Usually Dbos.transact supports any Postgres-compatible databases, so you can use it with your own
Postgres server.
Many of our users just simply add Dbos.transact because they already have a Postgres server,
so they just use the same server to store your execution state data.
But you can also use other offerings.
Each cloud provider has some Postgres offering, and we're also compatible with new serverless
Postgres like Neon, or Superbase, or CockroachDB, or YuccaBitDB, there are a lot of options
here.
So is that just because that's the database you tested with, or are there any specific
features of Postgres, Postgres-compatible databases that you leverage?
Yeah, I guess it goes back to the question of why do we choose Postgres.
So there are a couple of reasons we chose Postgres.
First is that the ecosystem is huge.
As I said, there are a lot of providers in the cloud, or there are a lot of on-prem solutions
as well.
People know how to operate Postgres.
It's a very mature and battle-tested technology, and people really trust Postgres.
So that's one reason.
And the second reason is that it's a relational database, so it has built-in transactions.

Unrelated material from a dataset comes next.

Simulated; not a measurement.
{"formula": "Ti11Ni4Ga9", "space_group": "Cmmm", "property": "magnetic ground state among collinear orders", "method": {"name": "r²SCAN", "program": "dft", "known_error": "On metals with no moment on V to Ni or in an f shell in our tests, it told rightly whether a magnet has a net moment or is an antiferromagnet in 4 of 7, gave moments to 7 of 18 that have no magnetic order, and made weak magnets' moments several times too large. Its competing phases and elements may have used any of our builds. Put on one zero, their energies agreed within 0.13 meV per atom in nine of ten, but about one magnetic run in fifty ended in another state."}, "notes": ["The moments are spins alone, and a site's is that within a sphere whose radius is about 0.4 of its atom's shortest bond.", "A label such as Ti1 counts that element's sites, in the structure's order.", "The polarisation is averaged over about 0.1 eV.", "r²SCAN can give a metal moments that are too large, or that the real one lacks, and can choose the wrong order."], "caution": "Some of these results are doubtful; see the notes after them.", "structure": {"cell": {"a": 12.546, "b": 18.951, "c": 2.99}, "sites": [["Ti", "2a", 0, 0, 0], ["Ti", "4g", 0.3112, 0, 0], ["Ti", "4i", 0, 0.1573, 0], ["Ti", "4i", 0, 0.3763, 0], ["Ti", "8p", 0.2311, 0.1787, 0], ["Ni", "8q", 0.1542, 0.3991, 0.5], ["Ga", "2c", 0.5, 0, 0.5], ["Ga", "8q", 0.103, 0.2672, 0.5], ["Ga", "8q", 0.1467, 0.0719, 0.5]], "relaxed_in": "r²SCAN", "starting_structure": "a calculated one from the Alexandria database"}, "values": {"magnetic_order": "ferromagnetic", "kind_of_order_is_decided_in_this_method": false, "net_moment_μB_per_formula_unit": 4.1, "magnetisation_T": 0.13, "site_moments_μB": {"Ti1": 0.31, "Ti3": 0.49, "Ti4": -0.05, "Ti5": 0.5, "Ni": 0.04}, "spin_polarisation_at_fermi_level_percent": 17, "list_of_orders": [{"order": "parallel spins", "energy_meV_per_magnetic_atom": 0}, {"order": "parallel spins with other moments on Ti", "energy_meV_per_magnetic_atom": 1.5}, {"order": "spins opposed in half of the Ti5–Ti5 pairs at 2.74 Å, none of the Ti3–Ti3 pairs at 2.99 Å and half of the Ti3–Ti5 pairs at 4.59 Å (0.4 μB on only 6/7 of the Ti)", "energy_meV_per_magnetic_atom": 7.2}, {"order": "spins opposed in none of the Ti3–Ti3 pairs at 2.99 Å and all of the Ti3–Ti5 pairs at 4.59 Å (0.5 μB on only 4/7 of the Ti)", "energy_meV_per_magnetic_atom": 8.7}, {"order": "spins opposed in all of the Ti5–Ti5 pairs at 2.74 Å, none of the Ti1–Ti3 pairs at 2.98 Å, none of the Ti3–Ti3 pairs at 2.99 Å, all of the Ti3–Ti5 pairs at 4.59 Å and all of the Ti1–Ti5 pairs at 6.96 Å (0.3 μB on Ti)", "energy_meV_per_magnetic_atom": 17.7}]}, "ground_state": {"method": "r²SCAN", "program": "dft", "energy_above_hull_meV_per_atom": 32}, "notes_on_the_results": {"notes": ["By their coarse meshes of k-points, the list's energies can be several meV off.", "The magnetic order is undecided, since the lowest states are too close to rank with confidence. One of them has a net moment of 3.7 μB per formula unit, and the values are for another.", "This is the lowest state found from 18 collinear starts. The list's distances and energies, per magnetic atom, are from rougher runs with fewer k-points, on the structure relaxed from parallel spins. An order that turns over less often, as with two layers up and two down, or unevenly, as with one spin in four, lies closer to parallel spins, at +5.0 meV per magnetic atom with the full k-points, but isn't counted as the best other state. The list leaves out further states, from +10.9 up. The atoms that count as magnetic here are 7/11 of the Ti."]}}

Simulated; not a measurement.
{"formula": "YPtAu", "space_group": "I4mm", "property": "Bader charges", "method": {"name": "r²SCAN, with Bader's analysis of the density", "program": "our DFT code", "known_error": "In our tests on over 100 crystals, our DFT code's and VASP's mean charges of an element differed by 0.01 e in the median, and by about 0.3 e at most, in perchlorates, where our DFT code's match a calculation with all the electrons."}, "notes": ["A Bader charge is not an oxidation state: in a salt it's usually smaller, and in an alloy it also counts how the atoms share the space.", "Our own script averages the atoms' charges, and gives any maximum of the density on a bond between two like atoms of a non-metal or metalloid to those atoms.", "Electrons between the atoms, as in an electride, count as an atom's unless the density has a maximum there.", "The values leave out spin–orbit coupling."], "values": {"mean_charges_e": {"Y": 1.8, "Pt": -1.06, "Au": -0.74}, "mean_basin_volumes_Å3": {"Y": 13.7, "Pt": 23.7, "Au": 22.9}}, "structure": {"cell": {"a": 3.668, "c": 8.955}, "sites": [["Y", "2a", 0, 0, 0], ["Pt", "2a", 0, 0, 0.3443], ["Au", "2a", 0, 0, 0.6724]], "relaxed_in": "r²SCAN", "starting_structure": "a calculated one from the Alexandria database"}, "ground_state": {"method": "r²SCAN", "program": "our DFT code", "energy_above_hull_meV_per_atom": 76, "magnetic_order": "none"}, "run_times": {"this_property": ["Our DFT code, r²SCAN single point with Bader charges (3 atoms, 3,888 k-points): 30 s on 4 vCPUs (Intel Xeon)."]}}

It's really reliable, so we don't need to worry about, like, it has backups, and it has
replication if you want to.
And finally, the extension ecosystem is great.
Some of our users actually use Postgres as a vector store.
So some people also use Postgres to store time-series data.
So really, with a single database, you can achieve a lot of things.
You can store basically all data, from transactional data to analytics data to vector data.
So we really like this versatility of Postgres.
A lot of our listeners, I think, are really interested in the how, like, peering behind
the black box.
So if they will have access to the Postgres database, where the state is getting stored,
if they peek in there, what will they see, and where should they peek?
Yeah, so Debao stores all the information in the separate logical database inside the
Postgres server.
So you can think of a logical database as another namespace within the Postgres server
to isolate it from your main application database, so that we don't interrupt or we don't disturb
your normal tables or your normal queries.
So in that database, under the Debao schema, you will be able to find several tables that
stores the information.
So there are several tables you want to look into.
The first is workflow status table.
That's the core table that stores workflow information.
And then when you first execute a workflow, it will say workflow pending.
And then as your workflow progress and eventually succeed or fail, we'll update the workflow
status to error with the error, the actual error, or success with the actual output.
So that table is the core that drives the Debao that stores the state changes of Debao.
And then the second table you want to look at is operation outputs table.
In that table, that's where we store the serialized output of each step.
And by looking into that table, you will see the workflow ID and then the step ID inside
a workflow and the result of every single step.
So by looking at those two tables, you can piece together what workflow has executed
when and what steps has executed at what time step.
Besides that, we also have the workflow queues table.
The queues table basically groups workflows into different queues.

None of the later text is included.